Thomas's dissent is ... something. It's actually kind of hilarious for a First Amendment nerd like me, until I remind myself that this is something an actual Supreme Court justice actually wrote. In the year 2021.
It starts off strong, with the 73-year-old justice finding himself unable to type (or have one of his law clerks type) the word "fuck."
Text:
B. L., a high school student, sent a profanity-laced message to hundreds of people, including classmates and teammates. The message included a picture of B. L. raising her middle finger and captioned "F*** school" and "f*** cheer." This message was juxtaposed with another, which explained that B. L. was frustrated that she failed to make the varsity cheerleading squad. The cheerleading coach responded by disciplining B. L.
So yeah. It starts strong.
Also: fuck fuck fuckity fuck fuck fuck. (Hi mom.)
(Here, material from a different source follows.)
DFT results

PBEsol predicts that a (010) film of Y6N5F (about 10 Å thick ({110} on the underlying cubic axes), with In for the outermost Y) has a calculated band gap of 0.00 eV.
r2SCAN predicts that a neutral Ge-site vacancy (next to 1 Ge, 2 Si and 1 Sn) in ordered Si0.5Ge0.375Sn0.125 in No. 35 (32-atom supercell, referenced to the pure elements) has a formation energy of 2.56 eV.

It is not exactly shocking that Clarence Thomas gave us a draconian dissent. He doesn't really think kids in schools have "rights." Thomas has always said that basically all student free speech cases since 1943 were wrongly decided, because students have no free speech rights. In a hilarious application of "originalism," he even thinks it's cool for schools to beat students, since that's what they did at the time the Constitution was ratified. And, in this dissent, Thomas goes back to what schools were allowed to do in the 1800s, when the 14th Amendment was ratified. Because, you see, Clarence Thomas is an originalist ... as long as the "originalism" in question leads to a fascist result.
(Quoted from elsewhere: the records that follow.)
Formula & Symmetry & Case & Functional & Remark & Result \\
\hline
Pb3SnTi2O9 & P4mm & - & MACE-MPA-0 (machine-learned potential) & without LO-TO splitting & ω$_{max}$(Γ) 878 cm⁻¹ \\
Ni6Zn2N & P4/mmm & - & DFT-PBEsol & without LO-TO splitting & ω$_{max}$(Γ) 656 cm⁻¹ \\
AgZn2InS4 & I-42m & - & DFT-r2SCAN & - & electron effective mass 0.17 m_0 \\
Pb2SnSSe2 & P-3m1 & - & DFT (LDA) & - & volume 26 Å^3/atom \\
AlB2P2As & I-4m2 & +2% biaxial strain in the (001) plane & evGW0@r²SCAN & - & computed minimum direct band gap 1.630 eV \\
HfZr$_2$S$_2$Se$_4$ & P3m1, trigonal & under 6 GPa & MS1 & - & computed VBM–CBM gap 0.2 eV \\
MgInGa$_4$O$_8$ & F-43m, cubic & - & WC & - & DOS within ~0.4 eV of E$_F$ 0.088 states/eV per atom \\
CrRh & Pmma, orthorhombic & under 2 GPa & BLYP & - & volume 13 Å^3/atom \\
beta-TeO$_3$ & - & -1.5% uniaxial strain parallel to [0001] & DFT-r2SCAN & - & average lateral strain 0.673 % \\
GaAl$_4$N$_2$As$_3$ & R3m, rhombohedral & under biaxial strain of +0.75% in the (0001) plane & DFT-r2SCAN & - & DOS within ~0.2 eV of E$_F$ 0.037 states/eV per atom; energy difference ΔE with respect to the unstrained lattice 1.187 meV atom⁻¹; average in-plane stress (σ$_{xx}$ + σ$_{yy}$)/2 (tensile > 0) 1.452 GPa \\
MgPtGa$_3$ & I4mm, tetragonal & - & r²SCAN+SOC & - & ΔH$_f$ -0.4 eV/atom \\
ordered BeSnP$_{1.5}$As$_{0.5}$ & C2, monoclinic & +2.4% biaxial strain parallel to (001), zero out-of-plane strain & DFT-HSE06 & - & computed VBM–CBM gap 1.5 eV \\
rhombohedral KNbO$_3$ & R3m, rhombohedral & - & DFT-HSE06 & - & maximum zone-centre phonon frequency ω$_{max}$ of the modelled cell 923.3 cm⁻¹ \\
ZrTa2W3 & P4/mmm & on the lattice of ZrTa2Nb3 & HSE03 & - & computed VBM–CBM gap 0.0 eV \\
Cu2NiSnO4 & P2/m & - & DFT-r2SCAN & - & cell length a 5.331 Å; lattice constant b 3.157 Å; unit cell dimension c 6.043 Å; calculated density 6.317 g/cm^3; mean nearest-neighbor separation 1.892 Å; ∠(a, c) of the conventional cell 107.7 ° \\
ordered Cs$_{0.75}$Rb$_{0.25}$MgBi & I4mm, tetragonal & - & DFT-PBEsol & doubtful & orientationally averaged electronic relative permittivity ε$_r$,∞ 9.635; n$_{avg}$ (long-wavelength limit, mean over directions) 3.104 \\
B$_2$CTe & I-42d, tetragonal & - & DFT-PBEsol & - & ΔH$_f$ 0.5 eV/atom \\
Ru$_2$InSn & P4/mmm, tetragonal & - & DFT (LDA) & doubtful & mean magnitude of the group velocity on the Fermi surface 4.827 10⁵ m/s \\
CdHgC4N4Se4 & I-4 & - & r²SCAN+D3(BJ)-ATM & doubtful: it includes the strain energy of another functional's geometry & ΔH$_f$ 0.2 eV/atom \\
LiOsF6 & R-3 & - & LAK & - & max. atomic spin moment m$_s$ 2.387 μB \\
HfV2O4 & I41/amd & - & DFT-PBEsol & - & magnetization M 0.0 μB per atom \\
ordered Al$_{0.5}$In$_{0.375}$Ga$_{0.125}$ & P4/mmm, tetragonal & - & DFT-r2SCAN & - & DOS within ~0.2 eV of E$_F$ 0.416 states/eV per atom \\
MgInAlTe$_4$ & I-4, tetragonal & [100] axis strained by +2%, remaining dimensions unchanged & DFT-PBEsol & - & energy difference ΔE with respect to the unstrained lattice 1.524 meV atom⁻¹; uniaxial stress (+ tensile, − compressive) 0.730 GPa \\
TaNb$_5$S$_6$ & P-31m, trigonal & under biaxial strain of +3% in the (0001) plane & DFT-r2SCAN & - & cell length a 5.866 Å; unit cell dimension c 6.495 Å; calculated density 7.188 g/cm^3; mean nearest-neighbor separation 2.535 Å; minimum distance from Nb to its nearest neighbors 2.538 Å; longest Nb–neighbour distance in the first coordination sphere 2.550 Å \\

Unsurprisingly, Thomas goes further than disagreeing with the majority's conclusion, even arguing that schools should be able to punish students for pretty much any off-campus speech the school deems detrimental.
A school can regulate speech when it occurs off campus, so long as it has a proximate tendency to harm the school, its faculty or students, or its programs.
Ya know what? I'll let Alito respond to Thomas's pearl-clutching:
There are parents who would not have been pleased with B. L.'s language and gesture, but whatever B. L.'s parents thought about what she did, it is not reasonable to infer that they gave the school the authority to regulate her choice of language when she was off school premises and not engaged in any school activity. And B. L.'s school does not claim that it possesses or makes any effort to exercise the authority to regulate the vocabulary and gestures of all its students 24 hours a day and 365 days a year.
So that's fun!
Free speech is great, isn't it?
Amazingly, the same people who bitch and moan (inaccurately) that the ACLU has "abandoned" its free speech principles by not defending enough literal Nazis are now whining that the ACLU dared to make a shirt with the word "fuck" on it, in honor of this case.
These people are completely lost. Run by woke children. https: //t.co/2J6sDyqFHv
— Andrew Sullivan (@Andrew Sullivan) 1624471838.0
Hypocrisy really doesn't get much more delicious than that.